Clarifying the hardening mechanism of the steel slag-dredged soil mixture will enable prediction of the strength with a particular combination of steel slag and dredged soil. In order to achieve it, clarifying the secondary mineral formation that contributes to hardening is essential. Previous studies suggest that the strength development is related to the pozzolanic reaction, which results in cementation by the formation of calcium silicate hydrates (C-S-H). Key factors in the pozzolanic reaction include the increase in pH of the pore water, and the supply of calcium and silica ions to pore water. Steel slag contains Ca(OH)2, which supplies calcium and increases pH of the mixture. Silica is said to be supplied from the dredged soils, but it is not clarified what is being the silica supply.
Focusing on the variation of dredged soil affecting the strength development, the objective of this study is to understand the effects of amorphous silica in dredged soils, which has faster dissolution rate compared to crystalline silica phases, to the early strength development of steel slag-dredged soil mixture.
In this study, dredged soils from various sampling locations (A, B, C and D) and steel slag from iron works 1 were mixed for the investigation.

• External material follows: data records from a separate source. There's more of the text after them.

DFT-HSE06 predicts that Ti6InSn (P-6m2, hexagonal) has a density of states within about 0.2 eV of the Fermi level of 0.511 states/eV per atom.
CAM-B3LYP predicts that MgHg2Se2Te (Imm2, orthorhombic) has a calculated band gap of 3.1 eV.
DFT-PBEsol predicts that Pb2MgN6C6O6 (R-3, rhombohedral) (remark: doubtful: the cell isn't fully relaxed) has a bulk modulus of 70 GPa.
DFT (LDA) gives Pd2Al (I4/mmm, tetragonal) (remark: doubtful) a mean Fermi velocity of 7.635 10⁵ m/s.
HISS predicts that RuAl2 (Fddd) (+1.5% uniaxial strain along [010], other dimensions held) has a calculated band gap of 0.7 eV. When unstrained RuAl2 (Fddd) is measured, the band gap is 0.3 eV (polycrystal, 95% dense, Arrhenius fit of resistivity above 500 K).
DFT-r2SCAN gives Ti6Ga2C (Fm-3m, cubic) a magnetic moment of 0.3 μB per atom.
DFT-HSE06 gives NiAs-type CrS (P63/mmc) (on the lattice of NbS) a magnetic moment of 2.0 μB per atom.
DFT-r2SCAN predicts that EuFeCoP2 (I-4m2, tetragonal) has a volume of 15 Å³ per atom.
Calculated properties

According to r2SCAN+rVV10, the (103) YZnPO surface [P4/nmm] (remark: may be polar) has a surface energy of 1.2 J/m2.

According to band alignment (HSE06, as a correction to r2SCAN), the (10-14) surface of TlBO3 [R-3c] has a barrier for electrons from cubic SiC by HSE06 of -1.32 eV, a barrier for holes from cubic SiC by HSE06 of 1.39 eV and a limiting barrier from cubic SiC by HSE06 at the most stable face of -1.32 eV.

According to r²SCAN, a neutral Cu vacancy in CuGaSeS [I212121] (Cu-rich) has a defect formation energy of 0.4 eV.

At the r2SCAN+rVV10 level, stannite-type Cu₂ZnGeS₄ shows a density of 4.46 g/cm³, an energy above competing phases of -2 meV/atom and a cohesive energy of 3.85 eV/atom. In experiments on it, the density is 4.354 g/cm³ (stannite, 300 K, X-ray).

According to r²SCAN, LiCaAu₅ [I4̄m2] has a net moment of 0.0 μB/atom.

According to r²SCAN, In24SnSi23O72 [P312] has a volume of 13 Å³/atom.

According to r²SCAN, the (131) surface of Pt5In [Cmmm] has an adsorption energy of H by r2SCAN of -0.59 eV, an adsorption energy of CO by r2SCAN of -1.923 eV and an adsorption energy of H less that of CO by r2SCAN of 1.34 eV.

According to r2SCAN+rVV10, ZrCoGa₅ [P4/mmm] has a net moment of 0.0 μB/atom.

At the r2SCAN+rVV10 level, La2Ti3O9 [C2/m] shows a shear modulus of 99 GPa and a Young's modulus of 255 GPa.

At the r2SCAN+rVV10 level, the (11-1) surface of RuGa15Bi8P8 [C2] shows a surface energy of 0.8 J/m2.

At the RPBE level, the (0001) Zr₃N surface [R3̄c] (slab: large) shows an adsorption energy of H by RPBE of -1.04 eV.

According to r²SCAN, the (110) V₂ReOs surface [Fm3̄m] has a work function of 4.9 eV.

At the r2SCAN+rVV10 level, NaLi₂AsO₄ [Pmn2₁] shows a volume of 11 Å³/atom.

At the the study of a defect (r2SCAN, against HSE06's band edges) level, Pd replacing La in La₂NHCl₂ [Ibam] shows a defect's formation energy in mid-gap, under the growth that favours it of 3.90 eV.

According to HSE06+D3, Bi2TeS2 [R3m] has a theoretical least direct gap of 0.90 eV, a theoretical band gap with spin-orbit coupling of 0.00 eV, a density of 7.52 g/cm³ and an energy above competing phases of 24 meV/atom.

At the r2SCAN+rVV10 level, K₂MgZnF₆ [P4/mmm] shows a density-of-states mass of the electrons of 0.54 mₑ, a density-of-states mass of the holes of 3.69 mₑ, an electrons' least distance to the next band, among the states near their edge of 3.56 eV, an electron mass in the lightest direction of 0.53 mₑ, an electron mass in the heaviest direction of 0.57 mₑ and a distance from the electrons' edge to the other spin's of 0.00 eV.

Calculations on Sr2Zn3Ga4Sn (P-4m2) with AM05 yield a calculated Eg of 0.00 eV.

With PET-OMAD-S+D3(BJ) (machine-learned potential), we obtain for orthorhombic SnAu2S2Se (Cmc2_1) a volume per atom of 22.8 Å³ per atom.

With HSE06, we obtain for hexagonal ordered Cs2RbSb0.5P0.5 (P-6m2) an E_form of -0.28 eV/atom.

With optB88-vdW, we obtain for AuPd2In2 (I4mm) (on the lattice of AuCu2In2) an electronic density of states near the Fermi level (within about 0.2 eV) of 0.409 states/eV per atom.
Computed values

When Fe2PtPd (space group Pmmm) is calculated with BLYP, the density of states within about 0.2 eV of the Fermi energy is 0.629 states/eV per atom, the average Fermi velocity is 4.481 10⁵ m/s, the spin polarization ratio near the Fermi energy is -50.59 % and the largest on-site spin moment is 2.864 Bohr magnetons.

We ran SCAN on Sn2Pb3Ge5 (space group I-4m2) and found that its density of states within about 0.2 eV of the Fermi energy is 0.132 states/eV per atom.

When Mn3Ni3AsP2 (space group P-6) is calculated with r²SCAN (remark: not the ground state), the density of states within about 0.2 eV of the Fermi energy is 0.578 states/eV per atom, the spin polarization ratio near the Fermi energy is -18.51 % and the largest on-site spin moment is 3.286 Bohr magnetons.

We ran r²SCAN on ThCu2Sn2 (space group P4/nmm) and found that its density of states within about 0.2 eV of the Fermi energy is 0.253 states/eV per atom.

When Ba2FeSnO6 (space group P4/mmm) (-1.5% uniaxial strain along [001]) is calculated with PBE (remark: doubtful), the density of states within about 0.2 eV of the Fermi energy is 0.091 states/eV per atom and the spin polarization ratio near the Fermi energy is 17.17 %.

When Sn2HfRuO6 (space group P4/mmm) (at a pressure of 8 GPa) is calculated with revPBE, the density of states within about 0.2 eV of the Fermi energy is 0.356 states/eV per atom, the spin polarization ratio near the Fermi energy is 6.45 % and the largest on-site spin moment is 0.701 Bohr magnetons.

When Ga4NPSb2 (space group R3m) is calculated with PBEsol, the density of states within about 0.2 eV of the Fermi energy is 0.176 states/eV per atom.

We ran SCAN on CuGeAl2Te5 (space group P3m1) (remark: doubtful) and found that its density of states within about 0.2 eV of the Fermi energy is 0.408 states/eV per atom.

When C15b MgCu4Sn (uniaxially strained by +2% along [110], zero transverse strain) is calculated with PBEsol, the density of states within about 0.2 eV of the Fermi energy is 0.154 states/eV per atom, the energy difference ΔE with respect to the unstrained lattice is 3.211 meV atom⁻¹ and the σ_uniaxial (tensile > 0) is 3.839 GPa.

When Zr2NbRu3Si3 (space group Amm2) is calculated with PBE, the density of states within about 0.2 eV of the Fermi energy is 0.601 states/eV per atom.

We ran PBEsol on L12-ordered Fe3Au and found that its density of states within about 0.2 eV of the Fermi energy is 0.933 states/eV per atom, its spin polarization ratio near the Fermi energy is -66.38 %, its Hill shear modulus is 79.74 GPa, its VRH Young's modulus is 211.5 GPa, its second-order elastic constant C11 is 259.0 GPa and its second-order elastic constant C12 is 174.7 GPa.

When double perovskite Ba2CoMoO6 (at a pressure of 4.5 GPa) is calculated with LAK, the density of states within about 0.2 eV of the Fermi energy is 0.457 states/eV per atom, the spin polarization ratio near the Fermi energy is -100 % and the largest on-site spin moment is 2.764 Bohr magnetons. Measurements on Ba2CoMoO6 (Fm-3m) at ambient pressure find an ordered moment of 2 μB (for Co, 4 K, neutron diffraction).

{"compound": "ordered W0.5Mo0.5B", "space_group": "I4_1md, no. 109", "method": "r2SCAN", "net magnetization [μB/atom]": 0.00}
{"compound": "Hg2InNbS2", "space_group": "P-6m2", "method": "r2SCAN+rVV10, for the best-conducting or the mean polarisation", "lowest plasmon energy for the most conductive or the average polarisation [eV]": 14.44}
{"compound": "Sb2O3", "space_group": "Fd-3m", "method": "r2SCAN", "net magnetization [μB/atom]": 0.00}
{"compound": "zinc-blende beryllium selenide", "experiment": "band gap 4.2 eV", "method": "r2SCAN", "calculated band gap [eV]": 3.13}
{"compound": "HfPI", "space_group": "Pmmn, no. 59", "method": "r2SCAN+D4", "heat of formation [eV atom⁻¹]": -1.09}
{"compound": "KLiAu2I4", "space_group": "I222, no. 23", "method": "r2SCAN+rVV10", "volume per atom [Å^3/atom]": 35.3}
{"compound": "Nb6AlTe", "space_group": "Pm-3, no. 200", "method": "r2SCAN", "r2SCAN resistivity of a square wire of width 8 nm at 300 K [μΩ·cm]": 204.1}
{"compound": "cadmium(II) chloride (CdCl2)", "space_group": "R-3m, no. 166", "method": "r2SCAN+rVV10 with independent particles and HSE06's gap, at 589 nm", "refractive-index anisotropy Δn at 589 nm (when below the direct energy gap)": 0.043, "refractive index at 589 nm (for photon energies below the direct gap)": 1.88}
Computed values

| compound | system | functional | remark | initial-state O 1s binding-energy shift (relative to its element's mean in the defect-free film) [eV] | initial-state O 1s binding-energy shift (relative to the same atom without the defect) [eV] |
|---|---|---|---|---|---|
| amorphous InGaZnO4 | O atom (bonded to 1 In, 1 Ga and 2 Zn; 3.91 Å from the defect) at interstitial H (charge -1; as H on metal; nearest metals Ga at 1.6 Å, Ga at 2.6 Å, In at 2.7 Å, Zn at 2.9 Å and Ga at 3.0 Å) | r²SCAN | not checked against measurements; a learned potential made the glass; usually not the lowest form at this charge; without the cell's charged background, about 0.2 eV higher per unit of positive charge; with the core hole its sign may differ | -0.05 | -0.19 |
[rev-vdW-DF2] otherwise H-covered Si(110), band of the bend of SiH bonded to two Cl and Si (the higher in wavenumber of 2 such; one mode per cell) at the reacting site after the step SiHCl3(g) → SiHCl2* + Cl* (at two bonded surface atoms (bare Si and bare Si)), 1.3 nm² cell (remark: the product may have lower forms): harmonic wavenumber = 766 cm-1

XRD analysis showed no significant difference between the mineralogical compositions of all the dredged soils. The unconfined compressive strength showed mixtures with soil A exhibits the highest strength, followed by those with B, C and D. Formation of C-S-H in mixture A was found to be denser than mixture D through scanning electron microscope, filling up pores in the mixture. In addition, the measurement of mixture’s pore water pH transition showed decreasing trend in pH from 12.5 in only mixtures A and B but not C and D from 1 day curing onward. This suggests stronger mixtures’ (A and B) pore water’s pH were influenced by formed secondary minerals, such as C-S-H which expels H+ when it forms, indicating that its formation was notably greater in stronger mixture. In our mixtures, the silica ion was most likely supplied from dredged soils. The silica concentration dissolved from diatom frustules were measured. Soils A and B showed higher dissolved silica concentration compared to C and D. Inorganic amorphous silica such as volcanic glass content is also discussed. From geochemical modelling which treats amorphous silica dissolution kinetically, it was clarified that stronger and weaker mixtures show significant difference in the volume of C-S-H forming. We suggest that the silica supply from amorphous silica in dredged soils may be the driving force for the pozzolanic reaction for early strength development.